Now, let’s use our rule:
[Fact]
public void GivenServiceInterfaces_ThenShouldBePublicAndBeInterfacesAndStartWithI()
{
// Arrange
var serviceLayerAssembly = typeof(IServiceManager).Assembly;
var myCustomRule = new CustomServiceLayerRule();
// Act
var result = Types.InAssembly(serviceLayerAssembly)
.Should().MeetCustomRule(myCustomRule)
.GetResult();
// Assert
result.IsSuccessful.Should().BeTrue();
}
In our test, we first create an instance of our CustomServiceLayerRule class. Then, we pass that instance to the MeetCustomRule() method. This will apply this rule to all matching types, in our case those are all types in the Services.Abstractions project.
Defining Custom Rules Policies for Architecture Tests in .NET
The NetArchTest.Rules library allows us to utilize custom policies that combine several different rules:
[Fact]
public void GivenServiceInterfaces_ThenShouldMeetCustomRuleAndServiceManagerShouldHaveDependencyOnContracts()
{
// Arrange
var serviceLayerAssembly = typeof(IServiceManager).Assembly;
var myCustomRule = new CustomServiceLayerRule();
var customPolicy = Policy.Define(
"Service Interfaces Policy",
"This policy ensures that all types meet the given conditions")
.For(Types.InAssembly(serviceLayerAssembly))
.Add(types => types
.Should().MeetCustomRule(myCustomRule))
.Add(types => types
.That().HaveNameEndingWith("Manager")
.ShouldNot().HaveDependencyOn("Contracts")
);
// Act
var results = customPolicy.Evaluate();
// Assert
foreach (var result in results.Results)
{
result.IsSuccessful.Should().BeTrue();
}
}
Firstly, we start to create a custom policy by calling the Define() method on the Policy type. The method takes two parameters – a name and a description. We continue the policy creation with the For() method in which we specify which types we are going to test.
Next, we move on to defining rulesets for different sub-types. We do this by chaining Add() methods, in which we filter types and use the Should() and ShouldNot() methods to assert given conditions.

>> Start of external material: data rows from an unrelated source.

Computed values

r2SCAN meta-GGA predicts that Bi1 La1 Ni2 Si1 in No. 107 has a volume of 19.3 Å³ per atom. DFT-LDA gives ordered AlSe0.875S0.125 in No. 6 a volume of 23.6 Å³ per atom.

Simulation summary

| compound | symmetry | case | experimental value | theory | result |
|---|---|---|---|---|---|
| ordered PdSe0.75S1.25 | R3 | (10-10) plane strained biaxially by +2% | - | GGA-PBEsol | strain-induced change in total energy 4.560 meV/atom; half-trace of the in-plane stress tensor (compression negative) 2.201 GPa |
| Mg3CdZn2O6 | Cm | -1.2% biaxial strain in the (001) plane | - | HSE06@PBE | calculated minimum vertical band gap 3.138 eV |
| TiMo | Cmmm | under 4 GPa pressure | - | PBEsol+SOC | DOS(EF) 1.147 states/eV per atom; mean Fermi speed 4.446 10⁵ m/s |
| anti-Ruddlesden-Popper Ca4Sb2O | - | lattice fixed to that of Ca4Bi2O | - | PET-OMAD-S (machine-learned potential) | C44 28.72 GPa; Voigt-Reuss-Hill Poisson ratio ν_VRH 0.209; polycrystalline longitudinal sound velocity 4.729 km/s; transverse wave speed cT in a polycrystalline solid 2.869 km/s; Debye characteristic temperature from elastic data 319.9 K |
| NiFe | C2/m | +1.6% uniaxial strain along [001] | unstrained Fe0.5Ni0.5 (alloy, Fm-3m): saturation moment per atom 1.69 μB (experimental value quoted from Swartzendruber et al.) | GGA-PBE | total magnetic moment per atom 1.63 Bohr magnetons per atom |
| La3Pt2 | R-3 | lattice fixed to that of La3Rh2 | - | DFT-LDA | density of states N(E) averaged over approximately EF ± 0.4 eV 0.948 states/eV per atom |
| YMnGe2O7 | Cmme | - | - | r²SCAN | largest on-site spin moment 3.730 μ_B |
| Zr2Ni2In | P4/mbm | - | - | GGA-PBE | total magnetic moment per atom 0.00 Bohr magnetons per atom |
| EuAl2Si2 | P-3m1 | - | saturation moment per atom 1.4 μB (single crystal, in a saturating field, 2 K, SQUID magnetisation) | GGA-PBE | total magnetic moment per atom 1.37 Bohr magnetons per atom |
| EuPt2C2 | Fddd | - | - | PBE+U | largest on-site spin moment 6.690 μ_B |
| CaZn3O4 | C2/m | - | - | rigid-ion Morse (force field) | volume 10.3 Å^3/atom |
| C15 NbCo2 | Fd-3m | (110) plane strained biaxially by -1.5% | unstrained NbCo2 (Fd-3m): volume 12.95 Å³/atom (diffraction) | GGA-PBE | volume 12.4 Å^3/atom |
## Nb4V2C3 [C2/m]
DFT (PBE) results
DOS within ~0.4 eV of E_F: 0.597 states/eV per atom

## Sc9Al9S2N16 [P31m], far pair
LAK results
net μ_spin per cell: 2 Bohr magnetons
maximum site-projected spin moment: 0.220 Bohr magnetons

## rock-salt barium selenide(001), film thickness 16.4 Å
HSE06@PBE results
theoretical lowest direct bandgap: 2.685 eV
measured: bulk BaSe (NaCl type, Fm-3m): smallest direct gap = 3.66 eV (single crystal, 2 K, direct gap at X point)

## BiSb3S3Te3 [Cm, monoclinic], 2D slab, layer number N = 1
DFT (LDA) results
remark: doubtful
IP: 5.9 eV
DFT results

Formula & Symmetry & System & Method & Substitution energy [eV] \\
\hline
orthorhombic CsAuTe & Pmma & As$_{\mathrm{Te}}$, under -2.4% of biaxial strain in the (001) plane, 1 in 8 & PBEsol & 1.37 \\
rhombohedral InGaPSb & R3m & Pb$_{\mathrm{In}}$, 1 in 7 & PBE & 0.85 \\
Computed values

[LDA] Mg2Pd4Sn3, slab cut parallel to the (001) plane, ~9 Å thick ({0001} of the parent hexagonal lattice), outermost Sn replaced by Pb: DOS within ~0.2 eV of EF = 0.411 states/eV per atom
[vdW-DF-C09] LiBaAlF6 (P312) (remark: doubtful): reciprocal of the direction-averaged inverse hole effective mass = 3.412 m₀
[optPBE-vdW] TiPd2 (I4/mmm): DOS within ~0.4 eV of EF = 0.667 states/eV per atom
[r2SCAN+rVV10] Mo2CrPtN (P4/mmm), point defect V_Cr⁰, 30-atom supercell (remark: doubtful): DOS within ~0.4 eV of EF = 0.735 states/eV per atom, spin polarization near EF = -2.95 %, net μ_spin per cell = 3.975 μ_B, maximum local spin moment = 2.358 μ_B
[optB88-vdW] (0 0 1)-oriented Rh5NiIn6 surface (P2/m), t_film = 20.5 Å: DOS within ~0.2 eV of EF = 0.458 states/eV per atom
[HSE06+D3(BJ)] HfPt3Se5Te3 (P3m1), point defect V_Te⁰ (site 2 of 3), 36-atom supercell: DOS within ~0.4 eV of EF = 0.286 states/eV per atom
[rev-vdW-DF2] PtSeS (P3m1): volume = 19.2 Å3/atom
[r2SCAN] Sr2Au3CuGa4 (C222), Hg substituting for Ga (site 1 of 3), 1 in 12: ΔE_sub = 0.46 eV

After our policy is done, we invoke the Evaluate() method to get a list of TestResult object. Finally, we assert that the IsSuccessful property of each result is true, ensuring all conditions have been met.
Conclusion
In this article, we delved into the effective utilization of the NetArchTest.Rules library to craft architecture tests specifically tailored to .NET applications. By enforcing conventions on class design, naming, and dependencies, we ensure the integrity of a given software architecture. Notably, the library provides a robust framework for writing effective architecture tests, addressing various aspects from preventing unwanted inheritance to validating project references and implementing custom rules. Furthermore, a significant feature is the ability to create policies, that enhance its flexibility and enable us to tailor tests to meet specific project requirements. Through the integration of NetArchTest.Rules into our testing workflow, we can confidently apply architectural best practices, fostering a resilient and well-structured codebase.